Canajoharie has been kicked in the teeth a few times over the last few years. In 2006, a major flood devastated the area. Then, in 2009, Beech-Nut, the baby food company that provided jobs to so many local people, announced it would close the factory and and build a new complex in the nearby town of Florida - all after a new multimillion-dollar water-treatment plant had been built for the community and for Beech-Nut.
Few have forgotten the significance Beech-Nut had to the community.
A somewhat rusty sign hangs outside the Beech-Nut site in downtown Canajoharie. The village’s economic health has been tenuous since the baby-food plant shut down. (The Leader-Herald/Arthur Cleveland)
Kathy Lamphere has lived in Canajoharie her whole life. Working at Tony's Pizzeria, she gets to see the old Beech-Nut building every day.
"When the shift changed, you knew about it," Lamphere said. "In recent years, you wouldn't even know when a shift changed, to be honest."
Beech-Nut's move was not the only blow dealt to the community.
John Peruzzi, owner of Peruzzi's Meat Market, opened his business in 1998. In the 14 years he has been open, Peruzzi has seen many businesses close, including the Ames department store close across the river.
"My weekend business dropped a lot after [Ames] left," Peruzzi said.
According to Canajoharie Mayor Francis Avery, the village still owes $3 million on the water plant, which was built with Beech-Nut's production needs in mind. Currently, residents pay around $6 for every thousand gallons of water used. A few years ago, residents were charged $9 per gallon to save up money for when Beech-Nut left.
"For the time being, we have been able to control it," Avery has said.

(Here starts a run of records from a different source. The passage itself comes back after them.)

Formula, Symmetry, Case, Functional, Remark, Result
Ba2Hg2B2TeO10, No. 64, -, ML-r2SCAN meta-GGA, -, electron band mass 0.59 mₑ
Ho4GaSbS9, No. 41, sulfur-on-holmium antisite defect (SHo), ML-DD-RSH-CAM, further charges may be stable; 4f levels left out, (0/-1) charge transition level above the VBM 1.24 eV
BaTixGe1−xO3 (x = 0.5)/PbSnxTi1−xO3 (x = 0.25) heterojunction on CaTiO3(001), -, -, an ML model of a dielectric-dependent hybrid + SOC, this method failed a lab check, band offset VBM(BaTi0.5Ge0.5O3) − VBM(PbSn0.25Ti0.75O3) -1.26 eV
Ba4Sr4Al4Au5, No. 11, -, ML-r2SCAN meta-GGA, -, incompressibility 31.1 GPa
HgAl2SnP4, No. 82, -, ML-r2SCAN meta-GGA, -, electronic contribution to the dielectric constant from r2SCAN 9.9
Zn2SbCl, No. 122, -, ML-r2SCAN meta-GGA, -, estimated band gap E_g 1.45 eV
InxAl1−xSb (x = 0.8125)/CdxMg1−xTe (x = 0.6875) heterojunction on In0.375Al0.625Sb(001), -, -, ML-HSE06 + SOC, this method failed a lab check, band offset VBM(In0.8125Al0.1875Sb) − VBM(Cd0.6875Mg0.3125Te) 0.89 eV
Zn2OSe, I-42d, "(110) surface, from the bulk band edges", ML-HSE06 hybrid DFT, -, IP 6.33 eV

Avery hopes to begin selling water to the C.G. Roxane water-bottling company, which has been negotiating with the village for the last two years, in an attempt to stabilize the water rates and to pay off the debt. He is also offering to take wastewater from other local towns to process.
The village has been trying hard to bring back some of that old spark it had so long ago.

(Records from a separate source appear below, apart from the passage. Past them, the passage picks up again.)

{"compound": "YGa2 on InP(001)", "method": "ML-r2SCAN with HSE06 band edges", "remark": "this method failed a lab check", "ΦBn [eV]": 0.15}
{"compound": "Cl2F2KSc", "space_group": "P4/mmm", "system": "(001)-oriented surface", "method": "ML-r2SCAN+rVV10", "valence band maximum below the vacuum level [eV]": 7.04}
{"compound": "BeCl4Li2", "space_group": "Pmn21", "system": "(011)-oriented surface", "method": "ML-r²SCAN", "valence band maximum below the vacuum level [eV]": 7.89}
{"compound": "Bi", "space_group": "R-3m", "system": "dilute W solute", "method": "ML-r2SCAN+rVV10", "heat of solution with respect to the pure elemental solute [eV]": 3.96}
{"compound": "Se3Tl2V", "space_group": "C2/m", "system": "(11-1)-oriented surface", "method": "ML-r2SCAN+rVV10", "valence band maximum below the vacuum level [eV]": 4.63}
{"compound": "YCu2 on Si(111)", "method": "ML-r2SCAN with HSE06 band edges", "remark": "this method failed a lab check", "ΦBn [eV]": 0.30}
{"compound": "CoFe12P6Rb2", "space_group": "P21/m", "method": "ML-r²SCAN", "predicted E_gap [eV]": 0.00}
{"compound": "CdMgTe2", "space_group": "R3m", "method": "ML-HSE06", "predicted E_gap [eV]": 2.23}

A recent wave of mostly grant-funded construction is finishing, giving the village new facades, sidewalks and road surfaces, effectively giving the town a new coat of paint. The infrastructure has been redone, with a new drainage system in parts of the village. The West Hill School building, after languishing for years, now has volunteers inside, rebuilding and renovating the damaged structure.

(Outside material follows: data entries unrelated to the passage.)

ML estimates for materials that may not exist (not calculations):

Calculations on Ca$_3$Mn$_5$In$_7$As$_4$Rh (space group No. 65) with ML-DFT-r2SCAN yield an E$_{coh}$ of 3.35 eV per atom.
With ML-DFT-r2SCAN, we obtain for Y2Ru2BiSb (space group Pm) an E$_{coh}$ of 4.92 eV per atom.
With ML-r²SCAN+rVV10, we obtain for BiMg$_2$AlTe$_2$ (space group No. 156) an E$_{coh}$ of 3.08 eV per atom.
Calculations on Sc$_6$AlSb$_2$S$_3$ (space group No. 12) with ML-DFT-r2SCAN yield an E$_{coh}$ of 4.91 eV per atom.
With ML-DFT-r2SCAN, we obtain for Ba$_3$Ag$_4$Rh$_2$ (space group No. 12) an E$_{coh}$ of 3.34 eV per atom.
Calculations on AsP (space group No. 10) with ML-r²SCAN+rVV10 yield an E$_{coh}$ of 3.28 eV per atom.
With ML-DFT-r2SCAN, we obtain for Sb$_5$Cl$_3$O$_5$F$_2$ (space group No. 62) an E$_{coh}$ of 3.67 eV per atom.
Calculations on HfSi$_2$Sn$_3$ (space group No. 38) with ML-DFT-r2SCAN yield an E$_{coh}$ of 4.25 eV per atom.
With ML-r²SCAN+rVV10, we obtain for SbThSe$_4$ (space group No. 147) an E$_{coh}$ of 4.38 eV per atom.
Calculations on NBi (space group No. 62) with ML-r²SCAN+rVV10 yield an E$_{coh}$ of 3.48 eV per atom.
Calculations on LiCd2(SeO3)2(OH) (space group P21/c) with ML-DFT-r2SCAN yield an E$_{coh}$ of 3.65 eV per atom.
Calculations on NaSc3TeW6Se8 (space group No. 35) with ML-DFT-r2SCAN yield an E$_{coh}$ of 5.33 eV per atom.
Calculations on Ba$_{16}$V$_{15}$O$_{48}$ (space group No. 127) with ML-DFT-r2SCAN yield an E$_{coh}$ of 6.02 eV per atom.
Calculations on Ba$_2$Li$_2$Ti$_8$Mn$_2$H$_{13}$ (space group No. 162) with ML-DFT-r2SCAN yield an E$_{coh}$ of 3.44 eV per atom.
With ML-r²SCAN+rVV10, we obtain for SnCl$_4$ (space group No. 14) an E$_{coh}$ of 2.93 eV per atom.
Calculations on In$_8$As$_7$N (space group No. 216) with ML-r²SCAN+rVV10 yield an E$_{coh}$ of 3.15 eV per atom.
With ML-r²SCAN+rVV10, we obtain for PtZrSe3 (space group P2) an E$_{coh}$ of 5.11 eV per atom.
Calculations on SrNbVO$_6$ (space group No. 14) with ML-DFT-r2SCAN yield an E$_{coh}$ of 6.31 eV per atom.
Calculations on HfMn$_2$TeAs$_2$ (space group No. 51) with ML-DFT-r2SCAN yield an E$_{coh}$ of 4.16 eV per atom.
With ML-r²SCAN+rVV10, we obtain for C$_{15}$H$_{19}$BrN$_2$OS (space group No. 2) an E$_{coh}$ of 4.66 eV per atom.
With ML-r²SCAN+rVV10, we obtain for GaC (space group No. 160) an E$_{coh}$ of 5.27 eV per atom.
With ML-r²SCAN+rVV10, we obtain for AgInZrTe4 (space group Cm) an E$_{coh}$ of 3.64 eV per atom.
Calculations on C$_{14}$H$_{12}$O$_{10}$Pb$_2$Se$_2$ (space group No. 14) with ML-r²SCAN+rVV10 yield an E$_{coh}$ of 4.92 eV per atom.
With ML-r²SCAN+rVV10, we obtain for Y2ZnNiS5 (space group R3m) an E$_{coh}$ of 4.97 eV per atom.
Calculations on Ti$_6$Si$_5$In (space group No. 146) with ML-DFT-r2SCAN yield an E$_{coh}$ of 5.11 eV per atom.
With ML-DFT-r2SCAN, we obtain for Mg$_2$Ga$_7$Ag$_7$SnPd$_{45}$ (space group No. 74) an E$_{coh}$ of 4.05 eV per atom.
Calculations on InScWN2 (space group C2/m) with ML-DFT-r2SCAN yield an E$_{coh}$ of 5.79 eV per atom.
With ML-r²SCAN+rVV10, we obtain for AlZr$_3$N$_4$ (space group No. 221) an E$_{coh}$ of 6.79 eV per atom.
With ML-DFT-r2SCAN, we obtain for Mg$_3$N$_2$ (space group No. 164) an E$_{coh}$ of 3.73 eV per atom.
With ML-DFT-r2SCAN, we obtain for Ti$_5$B$_2$Te$_2$ (space group No. 64) an E$_{coh}$ of 5.20 eV per atom.
With ML-DFT-r2SCAN, we obtain for MgNb$_2$Rh$_3$ (space group No. 123) an E$_{coh}$ of 5.63 eV per atom.
With ML-r²SCAN+rVV10, we obtain for Ho4ICl3O4 (space group Pmc21) an E$_{coh}$ of 6.30 eV per atom.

"The town is cleaned up, the bridge is beautiful to enter the town. It's looking good," Peruzzi said.
Many local people are hopeful about the future of the town.
"I think we bottomed out," Peruzzi said. "I think were gonna start going up now. Things will happen."
He said he's heard rumors about a retail business looking the former Ames site.
"If that happens, that will increase weekend business," he said.
Jim Sancho, owner of Settler's Block Antiques, has said that downtown has seen some improvement since he opened his store in 2002.
"There were a lot more vacant stores back then," Sancho said. "It was difficult in the beginning because there was so many things pending:?the bridge construction, the facade restoration, a lot of infrastructure issues."
"I think we have finally seen the backwards movement, and I think now we are going to see the forward movement," Peruzzi said.
Avery said the construction was necessary because the town had started to look run down. And Wagner Square's drainage system was ineffective, making the square flood often. The new drainage system now has an effective life span of at least 50 years.
However, the optimism isn't universal.
Lamphere said the community needs a big industrial concern to help bring it back.
"I think everyone here is hoping someone will go in there," she said, pointing a thumb toward the Beech-Nut factory. "Otherwise, what's going to become of it? It's like a house. The longer it sits there, the worse off it's going to be."
"I lived here my whole life. I'm not interested in going anywhere else," Lamphere said. "But what are the people going to do? If nothing comes in here, how many taxes can we pay? How much stuff can the people of this village support? We got a wonderful school system, we got a beautiful school, but how much and for how long can we support all this?"
Much of Lamphere's concern focuses on what the younger generation's future might be in Canajoharie.
"I have a son, and personally, why would I?want him to stay? Where is he gonna work? What kind of money is he going to make? What is he gonna do? Hang around here and make minimum wage? That's what they need to think about," Lamphere said. "They need something, somewhere to work."
The mayor has said Canajoharie has yet to feel the full effects of Beech-Nut's departure. With the factory standing unused and Pyramid Reality trying to sell it, Avery said, depending on how the building is sold, Canajoharie may suffer. If a company moves into the Beech-Nut facility as it currently stands, the village will still receive taxes for the property. However, if a developer were to tear it down and build an industrial park there, Avery said, the new owner might get a tax break, removing a source of revenue for the village.
"It's going to take a while for us to be strong again," Peruzzi said.